A debate by the way the Prime Minister herself called for before she then vanished claiming no decision had been made, and she had nothing to say. Only to reappear briefly to whine about all the people in the Herald who were writing things she didn't agree with.
It's got so bad now that Sir Michael Cullen, who presumably had snapped his briefcase closed on this particular project, gets his contract extended to go out and lobby on behalf of his mates who can't, won't, or don't know what to do.
Any impartiality he might have had, which to be frank was negligible from the start, is now out the door. He's a Labour hired gun, paid a grand a day to fill the hopelessly large void left by a Government that is floundering at every major policy hurdle.
Here's what should have happened, tax is dynamite. Don't stall on it, fob it off or mess with it. Pick your argument, be omnipresent, arm yourself with facts, and go hard. Believe in what you're selling, stick to it, speak in a universal voice, and do it from day one. This lot have done none of that.

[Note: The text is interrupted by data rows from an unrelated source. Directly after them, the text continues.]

First-principles data

Crystal	Symmetry	System	Theory	Remark	Result
Zr₃TiO₈	Fmm2, no. 42	spin-unpolarized	HSE06	-	calculated least direct gap 5.22 eV; density 5.67 g/cm³
La₂Al₂Sn₃	C2/m, no. 12	-	r2SCAN	-	volume 28.1 Å³ per atom
W₁₈O₄₉	P2/m, no. 10	-	r²SCAN+U	-	magnetic moment 0.00 μB per atom
CuAu-I GaAlAs₂	-	carriers: both	PBEsol, with HSE06's band energies	-	momentum relaxation time of holes 76 fs; size of the Seebeck coefficient with 10¹⁸ holes per cm³, by that model 410 μV/K; acoustic phonons' share of the holes' resistance, to the nearest 5% 20 %; holes' density-of-states mass on HSE06's bands 0.59 mₑ; ambipolar mobility 451 cm²/(V s)
zinc-blende CdSe	F4̄3m, no. 216	-	PBEsol with ACBN0's U's	-	mean U of the most electronegative anion's p shell by ACBN0 4.5 eV
HfVSi	P4/nmm, no. 129	-	r²SCAN, for the best-conducting or the mean polarisation	above a zero of ε1 at 0.88 eV that is too damped to count	energy of the lowest plasmon for the best-conducting or the mean polarisation 18.54 eV
CsLaZnTe₃	Cmcm, no. 63	-	Boltzmann equation in r²SCAN	-	share of the lattice thermal conductivity that is tunnelling between modes at 300 K by the Boltzmann equation in r2SCAN 12.87 %; ratio of the best direction's lattice thermal conductivity to the worst's at 300 K by the Boltzmann equation in r2SCAN 4.31; lattice thermal conductivity in its worst direction at 300 K by the Boltzmann equation in r2SCAN 0.27 W/(m K); mean width of the phonons, as a share of their frequency, at 300 K by the Boltzmann equation in r2SCAN 3.94 %; mean lattice thermal conductivity in r2SCAN at 300 K 0.70 W/(m K)
ScAl₇N₈	Cm, no. 8	-	G0W0 from r²SCAN	-	hole mass by G0W0, in the heaviest direction 6.68 mₑ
First-principles data

Q: What does PBE+D4 give for K2CuGaCl6 (Fm-3m) (remark: doubtful)?
A: The density of states N(E) averaged over approximately EF ± 0.2 eV is 0.099 states/eV per atom.

Q: What does SevenNet-l3i5 (machine-learned potential) give for MnCoAgSn (F-43m) (+1.6% uniaxial strain along [111])?
A: The V/N is 16.2 Å³/atom.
Within HSE06 hybrid DFT, orthorhombic As2 Ga2 In1 N1 [No. 44] is found to have a Debye characteristic temperature from elastic data of 348.8 K.
Within HSE06 hybrid DFT, tetragonal francium zinc fluoride Fr2ZnF5 [No. 123] (remark: without LO-TO splitting) is found to have an ω_max(Γ) of 467 cm⁻¹.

Computed values

a SrTiO3-based perovskite alloy with 1 La on the Sr sublattice and 1 Al on the Ti sublattice per 4 formula units (coherent epitaxial (001) film on SrRuO3, most stable of the arrangements tested, P1 structure) was studied in r2SCAN+rVV10 (remark: not checked against measurements; for one orientation of the dopants), where its average Sr bond length equals 2.732 angstrom, its minimum bond length around Sr equals 2.577 angstrom, its effective number of neighbours coordinating strontium equals 11.3, its maximum Sr displacement from the ideal position equals 0.07 angstrom, its average La bond length equals 2.675 angstrom and its minimum bond length around La equals 2.551 angstrom.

Computed values

* Mg2Hf2Ti (I4/mmm), (110) surface, 4.2 Å film: HSE06 hybrid DFT work function 3.56 eV
* FeNiZn2 (P4mm, no. 99): DFT (PBEsol) density of states within about 0.4 eV of the Fermi level 0.558 states/eV per atom, spin polarisation near the Fermi level -15.10 %, largest spin moment on one atom 2.354 μB
* Ta4Ru (I4/m), (110) surface, 10.2 Å film: r2SCAN meta-GGA density of states within about 0.2 eV of the Fermi level 0.995 states/eV per atom
* BaCrS3 (P6_3/mmc, no. 194), Yb at the Ba position (YbBa), 16.7% Yb: optB86b-vdW+SOC (remark: 4f moments left out) density of states within about 0.4 eV of the Fermi level 0.553 states/eV per atom, net spin moment of the cell 11.55 μB, largest spin moment on one atom 1.890 μB, largest orbital moment on one atom, in size 0.026 μB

DFT results

tetragonal CuGaMg2S4 (I-42m) by r2SCAN → elastic tensor component C33 96.94 GPa, elastic tensor component C44 35.56 GPa, VRH Poisson's ratio 0.332, speed of sound (longitudinal, polycrystalline) 5.827 km s⁻¹, shear sound speed (polycrystalline) 2.920 km s⁻¹, Debye temperature (elastic) 356.0 K
trigonal Al2BaCaHg2 (P-3m1) by HSE06 → elastic tensor component C33 61.99 GPa, elastic tensor component C44 24.03 GPa, VRH Poisson's ratio 0.204, speed of sound (longitudinal, polycrystalline) 3.660 km s⁻¹, shear sound speed (polycrystalline) 2.233 km s⁻¹, Debye temperature (elastic) 244.3 K
hexagonal AsCdNa (P-6m2) by LDA → elastic tensor component C33 36.82 GPa, elastic tensor component C44 0.56 GPa, VRH Poisson's ratio 0.393
hexagonal CdMg3O4 (P-6m2) by PBEsol → elastic tensor component C33 210.4 GPa, elastic tensor component C44 72.85 GPa, VRH Poisson's ratio 0.350, speed of sound (longitudinal, polycrystalline) 6.567 km s⁻¹, shear sound speed (polycrystalline) 3.152 km s⁻¹, Debye temperature (elastic) 455.7 K
tetragonal AlBaSnZn2 (I4mm) by PBEsol → elastic tensor component C33 85.23 GPa, elastic tensor component C44 22.04 GPa, intraband plasma frequency ω_p (isotropic average) 4.630 eV, intraband plasma energy for polarisation parallel to the basal plane 4.744 eV, ω_p ∥ c 4.393 eV, ρ_0λ averaged over transport directions 17.68 10⁻¹⁶ Ω m²
rhombohedral Nb3Ti4 (R-3m) by PBEsol → elastic tensor component C33 183.5 GPa, elastic tensor component C44 17.04 GPa, VRH Poisson's ratio 0.412, speed of sound (longitudinal, polycrystalline) 5.065 km s⁻¹, shear sound speed (polycrystalline) 1.959 km s⁻¹, Debye temperature (elastic) 257.9 K
rhombohedral C3In2N6 (R32) by HSE06 → elastic tensor component C33 340.6 GPa, elastic tensor component C44 15.79 GPa, highest zone-center phonon frequency of the computed cell 2128 1/cm, VRH Poisson's ratio 0.368, speed of sound (longitudinal, polycrystalline) 6.049 km s⁻¹, shear sound speed (polycrystalline) 2.761 km s⁻¹
hexagonal AlC2Zr5 (P-6m2) by PBEsol → elastic tensor component C33 215.9 GPa, elastic tensor component C44 65.55 GPa, VRH Poisson's ratio 0.244, speed of sound (longitudinal, polycrystalline) 6.202 km s⁻¹, shear sound speed (polycrystalline) 3.607 km s⁻¹, Debye temperature (elastic) 458.3 K
hexagonal B8LuSc3 (P6/mmm) by HISS → elastic tensor component C33 425.3 GPa, elastic tensor component C44 202.5 GPa, mixing energy relative to ScB2 and LuB2 in the P6/mmm structure 9.082 meV per atom, VRH Poisson's ratio 0.105, speed of sound (longitudinal, polycrystalline) 9.580 km s⁻¹, shear sound speed (polycrystalline) 6.364 km s⁻¹
tetradymite-type Hf2PTe2 (R-3m) by rVV10 → elastic tensor component C33 54.64 GPa, elastic tensor component C44 17.27 GPa, VRH Poisson's ratio 0.249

They took a hard sell and blew it. They took an emotive issue and ballsed it up completely. They took what ever chance they had to get it across the line and literally fell over themselves with ineptitude.
And what makes it worse is it comes off the back of KiwiBuild, another major policy plank that you thought was about as bad a cock-up as you could get.
Well hold my beer, you and I are now paying Cullen to do the job of people who clearly can't do it for themselves. What's next? They going to contract out the Prime Minister's job?